═══ Document text ═══

8:30-9:30 Cognitive Human Factors and Sources of Bias
Presenter: Mara Merlino, PhD
This presentation will discuss and demonstrate various sources of bias which have the potential to influence the outcome of forensic document examinations. Factors such as neurological functions, attention, perception, automatic and effortful cognitive processes, context effects, and social influences on the interpretation of stimuli will be addressed.

9:30-10:15 Case Scenarios – What Factors Show Cognitive Bias?
M. Patricia Fisher, M.J., D-BFDE
President, Fisher Forensic Document Laboratory, Inc.

The scenarios will allow attendees to discuss domain relevant contextual information v. domain irrelevant context information that the document examiner needs to be aware of to reduce cognitive bias starting with the first contact with the prospective client.

10:15-10:30 BREAK

10:30-11:30 Mitigating Cognitive Bias in Casework: Continuing Conversations about Challenges for Government Practitioners and Private Practitioners
Presenter: Mara Merlino, PhD
This presentation will describe and discuss current issues under consideration in the effort to reduce error and improve training, education, and practice in both private practice and government labs. This discussion will include efforts to improve and standardize document examiner training, to develop standardized language and formats for expert reports, and conducting research to establish the validity and reliability of the methods and results of FDE examinations. Evidence-based education, the development of trainee learning outcomes, and evaluation of learning based on objective and measurable assessments and measurable benchmarks for success will be discussed.

11:30-12:00 Report from the NIST Human Factors Committee
Presenters: Mara Merlino, PhD, and Emily Will, MA, D-BFDE
This presentation will discuss some of the activities of the National Institute of Standards and Technology (NIST) and the National Institute of Justice (NIJ) Expert Working Group on Human Factors in Handwriting Examination.

═══

Exercise details → Using the forensic document examination program, explain why the document examiner needs to be aware of domain relevant contextual information v. domain irrelevant context information, and state when this starts. Limit the explanation to one or two sentences.

═══ Dataset content ═══

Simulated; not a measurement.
{"formula": "LiLaMg2Ge2", "space_group": "P-3m1", "property": "band gap", "method": {"name": "HSE06, without phonons or spin–orbit coupling", "program": "dft", "known_error": "In our tests HSE06 closed several narrow gaps, of up to 0.3 eV, and an optical one of 0.75 eV. A zero can also be false where the real crystal has a lower symmetry."}, "values": {"band_gap_eV": 0.0}, "structure": {"cell": {"a": 4.528, "c": 7.278}, "sites": [["Li", "1a", 0, 0, 0], ["La", "1b", 0, 0, 0.5], ["Mg", "2d", "1/3", "2/3", 0.1475], ["Ge", "2d", "1/3", "2/3", 0.7526]], "relaxed_in": "r²SCAN", "starting_structure": "a calculated one from the Alexandria database"}, "ground_state": {"method": "r²SCAN", "program": "dft", "energy_above_hull_meV_per_atom": 0, "band_gap_eV": 0.0, "magnetic_order": "none"}, "notes_on_the_results": {"notes": ["The valence and conduction bands overlap, by at least 0.40 eV."]}, "run_times": {"this_property": ["HSE06 single point with band energies (6 atoms, 144 k-points, bands at 4 k-points): 34 s on 16 vCPUs (Intel Xeon)."]}}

═══

Expected answer → The document examiner needs to be aware of domain relevant contextual information v. domain irrelevant context information in order to reduce cognitive bias. This starts with the first contact with the prospective client.